A quarter of SMEs said they are under more pressure to introduce or increase mobile, flexible working practices. This figure is significantly higher than two years ago (21%), but still lower than the global average (35%).
In other findings:
- Globally, employees represent the greatest source of pressure for change, well ahead of external drivers such as competitors, regulation or the environment.
- Departmentally, management (30%) and sales (26%) are pushing hardest to use their own personal communications devices for business purposes, although 42% of firms confirm they are under pressure from all parts of the organisation.
- 42% of SMEs believe the most important reason for enabling the use of personal devices in the workplace is that using a single device for all purposes makes employees’ lives easier. This compares to 21% who point to the greater functionality of consumer-focused devices and just 13% to their greater flexibility.
Gratzl said: "The move to a more mobile workplace, or ‘work shifting’, is being encouraged at all levels of the business.
"As the lines blur between people’s work and social lives, it’s no surprise that businesses and employees alike are looking to introduce tools which enable the adoption of this more flexible approach, without compromising business efficiency."
More than half (57%) of SMEs introducing flexible working practices are now achieving productivity gains of more than 5% as a result of adopting personal devices and consumer-focused tools in the workplace. This represents a significant improvement over 2011, when only 43% secured a similar level of efficient improvement.
Reinforcing this positive trend, the number of firms seeing no measurable benefit has halved over the same period, down from 27% to just 14%.
Gratzl added: "These results provide evidence of the tangible value of flexible working in improving business effectiveness. SMEs are increasingly investing in technologies to support this – with 32% now providing smartphones to their staff compared to only 19% two years ago – as they recognise the benefits of enabling staff to ‘work anywhere, with anyone’ equally effectively."
Another key reason why SMEs are responding positively to high quality collaboration tools such as HD video and audio is that they are recognised as supporting more effective meetings.
- Almost half (47%) of firms spend more than two hours a week in meetings, compared to 43% across all countries surveyed. 21% spend more time in meetings now than they did five years ago.
- 46% already use video conferencing at work, with 67% using these tools more than a year ago.
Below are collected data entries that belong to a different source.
Computed values

## La$_2$NiIrO$_6$ (#14)
r2SCAN+U results
volume: 12 Å³ per atom

## Ag2HgSiSeS3 (Cm)
HSE06 hybrid DFT results
volume: 23 Å³ per atom

## RbBaSnNbO$_6$ (#216)
r2SCAN meta-GGA results
volume: 14 Å³ per atom

## Ge$_{11}$Se$_{20}$F$_4$ (#81)
r2SCAN+rVV10 results
volume: 25 Å³ per atom

## SnAs$_3$ (#166)
r2SCAN meta-GGA results
volume: 24 Å³ per atom

## MnIn$_4$As$_5$ (#82)
r2SCAN meta-GGA results
volume: 27 Å³ per atom

## Sr2ZnIrO6 (I4/m, No. 87)
r2SCAN+rVV10 results
volume: 12 Å³ per atom

## Ta$_3$Co$_2$OsN (#227), no spin
r2SCAN meta-GGA results
volume: 13 Å³ per atom

## LiBa$_2$IrO$_6$ (#225)
r2SCAN meta-GGA results
volume: 13 Å³ per atom

## Zr$_2$AlSi$_2$ (#71)
r2SCAN meta-GGA results
volume: 17 Å³ per atom

## InV2Cl6 (P2/m)
r2SCAN+rVV10 results
volume: 26 Å³ per atom

## Sc$_2$Mo$_2$AlC$_2$Cl (#194)
DFT (PBEsol) results
volume: 14 Å³ per atom

## ordered MgSn$_{0.5}$Ge$_{0.5}$N$_2$ (#7)
HSE06 hybrid DFT results
volume: 13 Å³ per atom

## RbAgZrTeS$_2$ (#11)
r2SCAN meta-GGA results
volume: 27 Å³ per atom

## Sc$_2$GeSe$_4$ (#166)
r2SCAN+rVV10 results
volume: 24 Å³ per atom

## Sc$_3$O$_4$F (#36)
r2SCAN meta-GGA results
volume: 13 Å³ per atom

## Nb$_3$Cu$_2$Pb$_2$ (#139)
r2SCAN meta-GGA results
volume: 20 Å³ per atom

## YBi$_3$O$_6$ (#206)
r2SCAN meta-GGA results
volume: 17 Å³ per atom

## Sc$_{10}$C$_5$Sb$_4$HF (#156)
r2SCAN meta-GGA results
volume: 16 Å³ per atom

## MnCo$_5$Pt$_4$ (#12)
r2SCAN meta-GGA results
volume: 13 Å³ per atom

## CrSeS (Imma)
r2SCAN meta-GGA results
volume: 20 Å³ per atom

## CePrF6 (P321)
r2SCAN meta-GGA results
volume: 13 Å³ per atom

## Gd$_{17}$BiO$_{27}$ (#143)
r2SCAN meta-GGA results
volume: 15 Å³ per atom

## KBi(BO3)2 (R-3)
HSE06+D3 results
volume: 13 Å³ per atom

## spinel Lu$_2$CdSe$_4$
r2SCAN+rVV10 results
volume: 27 Å³ per atom

## Na$_2$Si$_2$O$_5$ (#82)
r2SCAN meta-GGA results
volume: 16 Å³ per atom
observed: Na2Si2O5 (P21/c): volume 13.64 Å³/atom (diffraction)

## Sb$_{15}$IF$_{48}$ (#8)
optB86b-vdW results
volume: 16 Å³ per atom

## ordered Mg$_{0.5}$Zn$_{0.5}$O (#74)
HSE06 hybrid DFT results
volume: 10 Å³ per atom

## CdZnPBr (#33)
r2SCAN meta-GGA results
volume: 27 Å³ per atom

## ScMn$_6$Sn$_6$ (#191)
r2SCAN meta-GGA results
volume: 19 Å³ per atom

## PbSnP$_4$N$_8$ (#7)
r2SCAN+rVV10 results
volume: 13 Å³ per atom

## CsB4H (I4/mmm)
r2SCAN+rVV10 results
volume: 13 Å³ per atom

First-principles data

We ran PBEsol+U on S3Sc2SeZn (space group Cm) and found that its me* is 1.54 m0.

Formula	Space group	Theory	Mean net atomic charge of Ag from Bader analysis [e]	Mean net atomic charge of Ge from Bader analysis [e]	Mean net atomic charge of S from Bader analysis [e]
Ag10Ge3S11	P-1	r²SCAN	0.42	1.41	-0.77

When Ru7Mo3 (P-6m2) is calculated with PET-OMat-S (machine-learned potential), the bulk modulus is 270 GPa.
We ran DFT-HSE06 on HfTiPd<sub>2</sub>Ge<sub>4</sub> (P4mm) and found that its bulk modulus is 132 GPa.
When CoPtF6 (P-31c) is calculated with DFT-PBEsol, the bulk modulus is 69 GPa.
We ran PET-OMat-S (machine-learned potential) on CrPt<sub>7</sub> (Fm-3m) and found that its bulk modulus is 195 GPa.
When Zr<sub>2</sub>Pt<sub>3</sub> (I4/mmm) is calculated with PET-MAD-S 1.6 (machine-learned potential), the bulk modulus is 146 GPa.
When MgZnPt<sub>3</sub>Si (R3m) is calculated with PET-OMAD-S (machine-learned potential), the bulk modulus is 168 GPa.
We ran DFT-PBEsol on Ca<sub>3</sub>ScPt<sub>4</sub> (P4/mmm) and found that its bulk modulus is 90 GPa.
When CuGa<sub>2</sub>Te<sub>4</sub> (I-42m) (started as I-42m) is calculated with PET-OMAD-S (machine-learned potential), the bulk modulus is 35 GPa.
When Th2NAsO (P1) is calculated with MACE-MPA-0+D3(BJ) (machine-learned potential), the bulk modulus is 124 GPa.
When ε-Fe is calculated with MEAM (force field), the bulk modulus is 174 GPa. In experiments on Fe (bcc, Im-3m), the bulk modulus is 169.8 GPa.
When VNiSi<sub>3</sub> (P2/m) is calculated with MACE-MPA-0 (machine-learned potential), the bulk modulus is 112 GPa.
We ran DFT-r2SCAN on HfZrNiCo (F-43m) (on the lattice of HfZrRuCo) and found that its bulk modulus is 124 GPa.
When Pt8Al (I4/mmm) is calculated with GFN1-xTB (tight binding), the bulk modulus is 181 GPa.
We ran DFT-HSE06 on Mg4MnSe4Te (I-4) and found that its bulk modulus is 47 GPa.
When TiMo2 (P63/mmc) is calculated with DFT-PBEsol, the bulk modulus is 208 GPa.
When In4AlAsSb4 (R3m) is calculated with PET-OMAD-S (machine-learned potential), the bulk modulus is 46 GPa.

With DFT-PBE, we obtain for a neutral As self-interstitial (As$_{i}$) in rock-salt ScAs (space group Fm-3m, No. 225) (32-atom supercell) a DOS within ~0.4 eV of E$_F$ of 0.297 states/eV per atom.
With r2SCAN+rVV10, we obtain for TiVCo4Sn2 (space group P4/mmm) a DOS within ~0.4 eV of E$_F$ of 0.352 states/eV per atom, a spin polarisation near the Fermi level of 96.08 % and a largest local magnetic moment (spin contribution) of 1.204 μB.
Calculations on Nb substituting for Hf (site 2 of 2) in Hf3TiC4 (space group Cmmm) (16.7% Nb) with DFT-PBE yield a DOS within ~0.4 eV of E$_F$ of 0.184 states/eV per atom.
Calculations on TiFe6Ge6 (space group P6/mmm) with DFT-PBEsol yield a DOS within ~0.4 eV of E$_F$ of 0.935 states/eV per atom, a spin polarisation near the Fermi level of -19.91 % and a largest local magnetic moment (spin contribution) of 1.818 μB. In experiments on TiFe6Ge6 (P6/mmm), the ordered moment is 1.68 μB (for Fe, 2 K, powder neutron diffraction).
Calculations on a neutral vacancy on the C sublattice (VC) in ZrHfCN (space group R3m, No. 160) (28-atom supercell) with DFT-PBEsol yield a DOS within ~0.4 eV of E$_F$ of 0.261 states/eV per atom.
With DFT (LDA), we obtain for a neutral vacancy on the Hg sublattice (VHg) in Hg$_2$MgN$_2$ (space group P-3m1, No. 164) (35-atom supercell) a DOS within ~0.4 eV of E$_F$ of 0.486 states/eV per atom.
With rev-vdW-DF2, we obtain for a Se-for-Cl substitution (SeCl) in ZrWSb$_2$Cl$_2$ (space group P-6m2, No. 187) (25% Se doping) a DOS within ~0.4 eV of E$_F$ of 0.615 states/eV per atom.
Calculations on a neutral vacancy on the S sublattice (VS) (site 2 of 2) in GaNiS$_2$Br$_2$ (space group Pmm2, No. 25) (24-atom supercell) with rVV10 yield a DOS within ~0.4 eV of E$_F$ of 0.371 states/eV per atom, a spin polarisation near the Fermi level of 36.13 %, a net magnetic moment of the simulation cell (spin only) of 2.244 μB and a largest local magnetic moment (spin contribution) of 0.467 μB.
Calculations on a neutral vacancy on the C sublattice (VC) (site 2 of 3) in Ta$_4$ZrC$_5$ (space group R-3m, No. 166) (40-atom supercell) with DFT-PBEsol yield a DOS within ~0.4 eV of E$_F$ of 0.315 states/eV per atom.
With WC, we obtain for SnSi$_4$C$_3$Ge$_2$ (space group P3m1, No. 156) a DOS within ~0.4 eV of E$_F$ of 0.130 states/eV per atom.
Calculations on a Zn-for-Al substitution (ZnAl) (site 1 of 3) in Al$_3$Hf (space group C2/m, No. 12) (1/24 substitution) with DFT (LDA) yield a DOS within ~0.4 eV of E$_F$ of 0.262 states/eV per atom.
With DFT-r2SCAN, we obtain for Hf3P2S3 (space group P-62m) a DOS within ~0.4 eV of E$_F$ of 0.139 states/eV per atom and a highest Γ-point phonon frequency of the simulation cell of 402.3 cm^-1.
Calculations on a two-dimensional structure of CuSr$_2$O$_2$I$_2$ with PBE+D3(BJ) yield a DOS within ~0.4 eV of E$_F$ of 0.161 states/eV per atom.
With DFT (LDA), we obtain for Nb$_4$C$_2$PS (space group P-6m2, No. 187) (+2.4% biaxial strain in the (0001) plane) a DOS within ~0.4 eV of E$_F$ of 0.398 states/eV per atom.
Calculations on I substituting for Se (site 3 of 4) in Ta3NbSe8 (space group P-6m2) (12.5% I) with DFT (LDA) yield a DOS within ~0.4 eV of E$_F$ of 0.438 states/eV per atom.
Calculations on B substituting for C (site 2 of 6) in NbSi2C3 (space group P3m1) (16.7% B) with DFT-PBEsol yield a DOS within ~0.4 eV of E$_F$ of 0.268 states/eV per atom.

The highest number of respondents (32%) cite the improvement in technologies, followed by 28% who highlight the ability to work remotely with customers and partners.
- 36% (rising to 41% across all countries) experience a drop in productivity over the summer months, between May and September.
Clive Longbottom, industry analyst at Quocirca, noted: "As the barriers between work and personal lives continue to come down, organisations are now in a position where the traditional fall-off in business activity in the summer can be offset through the targeted use of advanced collaboration tools.
"Video-conferencing, online meetings, web application-sharing and other tools can enable a holidaying employee to quickly and effectively nip any problems in the bud and return to their break, benefitting them and their employer."
SMEs are supporting the greater use of personal devices and consumer-focused tools with remote access software (up from 14% in 2011 to 19% in 2013) and remote IT tools (up from 13% to 18%).
Gratzl said: "The survey findings highlight how collaboration is central to the creation of an effective, agile and flexible working environment, with benefits to the business, its staff and customers.
"However, firms must recognise that enabling the use of personal devices also presents a formidable challenge to the IT support team, in looking both to maintain secure remote access and business continuity, at the same time taking full advantage of a more tech-savvy, self-help workforce."